Energy is not lost, it is transformed: this is the law of conservation of energy. It can change form indefinitely, because it undergoes transformations with the transfer of energy. During these numerous exchanges of energy, some reactions release energy and others absorb it.
Exothermic reactions are reactions which release energy, thus increasing the energy level of their environment. This can be noticeable by an increase in temperature or by the release of light.
When a chemical reaction releases heat in a medium, the temperature of this medium increases. The final temperature is therefore higher than the initial temperature.
In a chemical equation, a reaction is recognized as exothermic when the energy value is written on the product side of the reaction — to the right of the arrow.
|N_{2(g)} + 3 \space H_{2(g)} \rightarrow 2 \space NH_{3(g)} + 95.4 kJ|
This reaction can also be expressed by placing the energy variable outside the chemical equation. However, the change in energy, expressed as the change in enthalpy |(\triangle H)|, is conventionally preceded by a negative sign (-). The negative sign indicates that there is a loss of energy.
|N_{2(g)} + 3 \space H_{2(g)} \rightarrow 2 \space NH_{3(g)} \space \space \triangle H = - 95.4 kJ|
Here is a diagram representing the exothermic reaction of ammonia synthesis |(NH_{3})| and the evolution of energy during this reaction.
The above graph illustrates an exothermic reaction, as the enthalpy of the products is at a lower level than the enthalpy of the reactants.
There are several examples of exothermic reactions in chemistry. Most combustions, slow or fast, and neutralization reactions are exothermic reactions.
Endothermic reactions are reactions that lower the energy level of the medium by absorbing energy. This can be seen by a drop in the medium’s temperature.
When a chemical reaction absorbs heat in a medium, the temperature of that medium decreases. The temperature at the end of the reaction is therefore lower than at the start. The surrounding environment is therefore responsible for this energy transfer.
In a chemical equation, a reaction is recognized as endothermic when the energy value is written on the reactant side of the equation — to the left of the arrow.

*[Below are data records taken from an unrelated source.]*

crystal  symmetry  system  functional  remark  result
amorphous Al$_2$O$_3$ with 7.2 OH/nm²  -  reaction C11H19O2* + H* → Hthd at a full inhibitor layer of 2,2,6,6-tetramethyl-3,5-heptanedione (enol) (bound by Hthd + OH* → C11H19O2* + H2O; 1.8 per nm²), 1.11 nm² periodic slab model  transition-state theory on rev-vdW-DF2//r²SCAN+rVV10  r2SCAN+rVV10 missed its lab check on layers' densities and losses; crowded by its periodic images; one patch of a glass that a learned potential made; the slab has a lower form  forward activation energy from the Arrhenius equation at 250 °C 1.34 eV; log10 k$_{fwd}$ (k$_{fwd}$ in s⁻¹) at 250 °C 0.2; log10 of the reverse rate constant in s⁻¹ at 250 °C 12.5
Ir(111)-(2×2) with 0.25 ML of O in fcc sites  -  Cl atom (bonded to Si; one of 2 alike) of intact adsorbed SiH2Cl2, at a coverage of 0.98/nm²  r²SCAN on r²SCAN+rVV10 geometries  at best metastable, as a reacted form is lower  ground-state QTAIM charge of Cl -0.73 e; net Bader charge of the core-ionized chlorine atom, core-hole charge included -0.03 e; screening electrons gained by the adsorbate with the core hole (Bader count, which overstates charge transfer) 0.42
clean Si(001)-2×1  -  band of the antisymmetric deformation of CH3 bonded to Si (2 modes per cell) at the reacting site after the step SiH3CH3(g) → SiH2CH3* + H* (at the two atoms of one dimer (bare Si and bare Si)), 2.4 nm² cell  r²SCAN+rVV10  not checked against measurements; this method's intensities are noisy on Si and Ge, and weak ones by twofold or more; the product may have lower forms  infrared intensity I$_⊥$ (per cell, field perpendicular to the surface plane) 3.5 km/mol
beta-silicon nitride  -  Mg on the Si site paired with O on the N site, charge +1, spin 1, on the N site with 3 Si at a mean 1.74 Å, about C1 symmetry, nucleus: O with 2 Si at 1.68 to 1.71 Å and 1 Mg at 1.94 Å, part of the defect, 3.24 Å from the atom with the most spin  DD-PBE0 on HSE06 geometries  -  ¹⁷O A$_{iso}$ 0.69 MHz; electron–nuclear dipolar coupling constant T for ¹⁷O (A∥ = A$_{iso}$ + 2T) -0.19 MHz; oxygen-17 quadrupole coupling constant (QCC) -5.24 MHz; net unpaired spin inside the atomic Voronoi polyhedron 0.001 electrons
amorphous InGaZnO$_4$ with a low mass density of 5.24 g cm⁻³  -  O atom (bonded to 2 In and 1 Zn; 2.88 Å from the defect) at an O vacancy (charge 0; the missing O was bonded to 2 In, 1 Ga and 1 Zn; nearest metals Ga at 1.6 Å, Zn at 1.7 Å, In at 2.5 Å, In at 3.2 Å and Ga at 3.8 Å)  LAK on r²SCAN geometries  such values missed their lab check; a learned potential made the glass; the sign means little, as η is near 1  ¹⁷O quadrupole coupling constant (C_Q) 4.01 MHz
180° wall between polar domains on the (21$\bar{3}$0) plane of wurtzite AlN  -  an IDB* broken by a kink at every 2.5 cells, which steps forward by shifting these kinks along, with both directions across the polar axis strained by +3%  HSE06 on r²SCAN+rVV10 geometries  not checked against measurements; small changes of the gap are unreliable  calculated bandgap energy (of a single domain, on the supercell's k-mesh) 4.99 eV; calculated bandgap energy (with the walls, on the supercell's k-mesh) 4.89 eV; valence band maximum referenced to the monodomain VBM 0.07 eV; CBM relative to the single-domain CBM -0.03 eV
a-SiO$_2$ surface at a coverage of 4.1 Si-CH$_3$ nm⁻²  -  etch step (*O)3Si(CH3) + HCl(g) → (*O)2SiCl(CH3) + *OH (HCl breaking the Si-O back bond), initial coordination shell of the reacting Si: 3 O at 1.61, 1.64 and 1.66 Å plus 1 C at 1.84 Å, scissile bond 1.66 Å, supercell area 1.45 nm²  HSE06-D3(BJ)//r²SCAN+rVV10 with a ωB97M-V cluster correction  r2SCAN+rVV10 missed its lab check on barriers; may include the release of crowding strain; one patch of a glass that a learned potential made; one site of one small amorphous model  intrinsic activation barrier (referenced to the adsorbed reactants) 1.47 eV; ΔE‡ measured from the separated reactants 1.10 eV; ΔE‡_rev 2.07 eV
WO$_2$F$_2$ adsorbate on W(110)  -  -  detailed balance with unit sticking on optB88-vdW//rev-vdW-DF2  the same calculation in rev-vdW-DF2 missed its lab check on binding energies  lg(k$_{des}$/s⁻¹) at T = 200 °C -21.0; lg(k$_{des}$/s⁻¹) at T = 300 °C -14.3; lg(k$_{des}$/s⁻¹) at T = 400 °C -9.6
the reaction CH3C(CH3)NH* → CH3C(CH3)N* + H* on Mo(111)  -  -  RPBE//rev-vdW-DF2  -  activation energy (E$_a$) relative to the adsorbed reactant state 0.99 eV; TS energy vs. gas-phase reactant 0.15 eV
the gas-phase dissociative ionization e⁻ + CF3CH=CHF → CF3CCHF⁺ (rearranged) + H + 2 e⁻  -  parent molecule: (E)-1,3,3,3-tetrafluoropropene  r²SCAN-D4//ωB97X-D3(BJ)  -  0 K thermochemical limit for the reaction 12.42 eV
B atom transfer from adsorbed BBB to the Al-terminated RuAl(100) surface, leaving B2*  -  -  rev-vdW-DF2  the saddle has no imaginary mode on a rigid slab  transition-state B–B bond length for the bond being broken 2.77 Å; total net Bader charge of the adsorbed species in the TS geometry -3.97 e; ZPE(TS) − ZPE(reactant state) -0.03 eV
zincblende zinc telluride  -  Sb on the Zn site  r²SCAN+rVV10  -  d$_{min}$(Sb–Te), q = +2 2.84 Å; antimony displacement from the lattice site in the +2 charge state 0.01 Å; d$_{min}$(Sb–Zn), q = -1 2.59 Å; antimony displacement from the lattice site in the -1 charge state 1.02 Å; d$_{min}$(Sb–Zn), q = -2 2.59 Å; antimony displacement from the lattice site in the -2 charge state 1.50 Å
[Cr(H$_2$O)$_6$]³⁺ + NO$_3$⁻ ⇌ [Cr(NO$_3$)(H$_2$O)$_5$]²⁺ + H$_2$O in water  -  ligand, in any protonation state: nitrate  PBE0-D3(BJ)/SMD//B3LYP-D4 with 12 explicit outer waters  the same calculation in ωB97M-V/SMD missed its lab check; the method's mean absolute error on like measurements is 2.2 log units  log10 of the association constant at 25 °C -2.2
amorphous Si$_{46}$N$_{32}$C$_{26}$H$_{28}$ (SiCN:H, [H] = 21 at.%)  -  one H2 molecule, lowest-energy site in one cell, centered 2.6 Å from the nearest atom of the pristine glass, shortest H–H contact 2.51 Å  PBE0-D3(BJ) on r²SCAN+rVV10 geometries  not checked against measurements; the glass is a bond-switching model; for the intact gas, which may also react with the glass  E(host + dissolved gas) − E(host) − E(free gas) -0.19 eV
aqueous conversion of [Ce(C2HO4)(H2O)7]²⁺ (capped square antiprismatic, doublet, ligand bound by 2 carboxyl O, protonated at carboxyl O) to [Ce(C2HO4)(H2O)8]²⁺ (tricapped trigonal prismatic, doublet, ligand bound by 1 carboxyl O, protonated at carboxyl O)  -  balanced by liquid water; ligand, in any protonation state: oxalate  ωB97M-V/SMD//B3LYP-D4 with no outer waters  not checked against measurements  standard-state Gibbs free energy change (25 °C) 11.7 kJ mol⁻¹
Ti(C$_2$H$_5$)I$_3$* → Ti(C$_2$H$_4$)I$_3$* + H* step on the Al-terminated γ-TiAl(110) slab  -  -  r²SCAN+rVV10//rev-vdW-DF2  this method puts whole depositions too far uphill; the slab's lower magnetic state isn't used  surface reaction energy ΔE, each adsorbate in its own cell 0.04 eV
gas-phase reaction GaHBr2 → GaBr2 + H  -  -  CCSD(T)//PBE0-D3(BJ)  not checked against measurements  bond dissociation enthalpy (BDE) at 298 K 321.5 kJ mol⁻¹
monoclinic HfO2  P21/c  C on O's site next to interstitial H, on the O site with 3 Hf neighbours at a mean 2.08 Å, net spin 0 μB at charge +3 and 1 μB at charge +2, in a metastable form at charge +2  hybrid DFT (HSE06)  it has rearranged away from the named sites; one charge is never the lowest (negative U); the host also self-traps holes; such values missed their lab check  emission linewidth at 0 K for hole capture by the +2 charge state 0.52 eV
ZrAl  Cmcm  randomly placed Zr vacancies, 6.2 per 100 lattice sites, or 12% of the Zr sites, atoms at rest, averaged over directions  PBEsol + Kubo-Greenwood  not checked against measurements; many defects may have changed form on relaxing  ρ$_0$ 158 μΩ-cm; ρ$_{res}$/c (c = defect concentration) 25 μΩ cm per % of sites
NiSi (nickel monosilicide)  Pnma  In on the Si site  RPBE + defect scattering theory  not checked against measurements  direction-averaged residual resistivity per atomic percent in the dilute limit 3.36 μΩ cm per at.%
an isolated pair of neutral Co and Ru atoms  -  lowest electronic state found, spin-unrestricted  scalar-relativistic r²SCAN  -  net unpaired electron count at an internuclear distance of 1.3 Å 1; net unpaired electron count at an internuclear distance of 1.4 Å 1; net unpaired electron count at an internuclear distance of 1.5 Å 3; net unpaired electron count at an internuclear distance of 1.6 Å 3; net unpaired electron count at an internuclear distance of 1.8 Å 5; net unpaired electron count at an internuclear distance of 2 Å 5
wurtzite gallium(III) nitride  P6$_3$mc  As on the N site paired with O on the N site, charge +1, atom: As with 4 Ga at 2.25 to 2.27 Å, part of the defect  PBEsol ΔSCF on r²SCAN geometries  such values missed their lab check  As 3d core-level shift with respect to As_Ga in the +2 charge state -4.25 eV
aqueous cleavage of the Si-N bond of Si(SiH3)(NH2)2-NHSiH3 (a cluster model of silicon-rich nitride) by water  -  in neat water with 3 additional explicit waters, associative route  ωB97M-V/SMD//B3LYP-D4  this method missed its lab check; ωB97M-V's Si-N barriers are far below those from measured etch rates  gas-phase electronic component of the free-energy barrier at 25 °C 22.4 kJ mol⁻¹; implicit solvation term in ΔG‡ (25 °C) -2.2 kJ mol⁻¹; zero-point component ΔE$_{ZPE}$ of the Gibbs activation energy at 25 °C 6.9 kJ mol⁻¹; thermal enthalpy component of the free energy barrier at 25 °C -2.1 kJ mol⁻¹; entropy correction (-TΔS) to the Gibbs activation energy at 25 °C 48.4 kJ mol⁻¹
w-AlN:Sc with Sc at 33.3% of cation sites, filling adjacent (0001) cation layers successively  -  Al$_{32}$Sc$_{16}$N$_{48}$ supercell, cell relaxed to zero stress, no domain walls  hybrid DFT (HSE06)  -  d$_{33}$ 9.7 pm/V; d$_{31}$ -4.0 pm/V; d$_{15}$ -5.1 pm/V; piezoelectric strain coefficient d33,f of a laterally clamped film, along c 6.03 pm/V
elementary step cyclo[CH$_2$CH$_2$CH$_2$CH$_2$CHCH]* → cyclo[CH$_2$CH$_2$CH$_2$CHCHCH]* + H* on the Ru(10$\bar{1}$1) surface  -  -  harmonic transition-state theory on RPBE//rev-vdW-DF2  -  log10 of the forward rate constant in s⁻¹ at 200 °C 9.2; log10 of the forward rate constant in s⁻¹ at 300 °C 9.8; log10 of the forward rate constant in s⁻¹ at 400 °C 10.3; log10 of the reverse reaction rate per site in s⁻¹ at unit coverages and 300 °C 8.4; log10 of the reactive sticking probability at 300 °C -4.6
neutral Mo atom interacting with a neutral Te atom in vacuum  -  lowest electronic state found, unrestricted calculation  scalar-relativistic MP2  unlike r2SCAN's  net unpaired electron count at an internuclear distance of 1 Å 0.00; net unpaired electron count at an internuclear distance of 1.1 Å 0.00; net unpaired electron count at an internuclear distance of 1.5 Å 2; net unpaired electron count at an internuclear distance of 1.6 Å 2; net unpaired electron count at an internuclear distance of 1.8 Å 2; net unpaired electron count at an internuclear distance of 2 Å 2
graphite(0001)  -  one impact of a neutral 42 eV Ar atom, incident along the normal, on a line that passes 0.70 Å from C at the top and 0.72 Å from C at the top, slab at 0 K, depths below the host's highest atom, negative above it  r²SCAN molecular dynamics  one trajectory, not a mean  PE gain (t = 63.3 fs) 29.05 eV; PE gain (t = 84.9 fs) 18.85 eV; PE gain (t = 97.4 fs) 20.09 eV; PE gain (t = 108.5 fs) 21.29 eV; PE gain (t = 119.3 fs) 15.57 eV; PE gain (t = 130.5 fs) 18.00 eV
W_S in free-standing monolayer 2H-MoS$_2$  -  -  r²SCAN+rVV10 + spin-orbit coupling  such values missed their lab check  transition level ε(+2/+1) measured from the VBM -0.60 eV; transition level ε(+2/+1) measured down from the CBM 2.33 eV; ε(+2/+1) vs. vacuum -6.73 eV; transition level ε(+1/0) measured from the VBM 0.76 eV; transition level ε(+1/0) measured down from the CBM 0.97 eV; ε(+1/0) vs. vacuum -5.37 eV
In-Zn-O in the amorphous phase (In:Zn at. ratio 1:2)  -  O atom (bonded to 1 In and 2 Zn; 2.53 Å from the defect) at an O vacancy holding two H (charge 0; as two H on metals; the missing O was bonded to 4 In; nearest metals In at 2.3 Å, In at 2.6 Å, In at 2.6 Å, In at 2.8 Å and Zn at 3.0 Å)  DFT (r2SCAN)  not checked against measurements; a learned potential made the glass; with the core hole its sign may differ  O 1s BE shift (initial state only) vs. mean O BE of the defect-free film 0.08 eV; change in the atom's initial-state O 1s binding energy on introducing the defect -0.12 eV
Te_Mo in free-standing monolayer 2H-MoTe$_2$  -  -  dielectric-dependent range-separated hybrid r²SCAN  -  q at E$_F$ = E$_{VBM}$ + E$_g$/2 0.00 e; maximum stable charge state 1 e; stable charge state, min. -1 e
gas-phase dissociative electron attachment e⁻ + MoCpMe(CO) → MoMe(CO)⁻ + Cp  -  -  PBE0-D3(BJ)//ωB97X-D3(BJ)  not checked against measurements; a ground state's spin is unsure  0 K thermochemical limit for the reaction 2.89 eV
Cu (copper)  Fm$\bar{3}$m  freestanding 0.72-nm-thick (100)-oriented thin film, 4 layers of atoms, upper face decorated with ordered oxygen adatoms at an areal density of 7.8 nm⁻²  DFT (r2SCAN)  not checked against measurements  energy of adsorption per oxygen atom from 1/2 O$_2$, negative when bound, neglecting zero-point vibrations -2.10 eV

|2 \space NH_{3(g)} + 95.4 kJ \rightarrow N_{2(g)} + 3 \space H_{2(g)}|
This reaction can also be expressed by placing the energy variable outside the chemical equation. The change in energy, or change in enthalpy |(\triangle H)|, is conventionally preceded by a positive sign (+), a sign which indicates that there is an energy gain.
|2 \space NH_{3(g)} \rightarrow N_{2(g)} + 3 \space H_{2(g)} \space \space \triangle H = + 95.4 kJ|
Here is a diagram showing the endothermic reaction of the decomposition of ammonia and the evolution of energy during this reaction.
The above graph illustrates an endothermic reaction, as the enthalpy of the reactants is at a lower level than the enthalpy of the products.
Several examples of endothermic reactions can be found, including most chemical decompositions, whether by the input of heat, light, or electricity (electrolysis).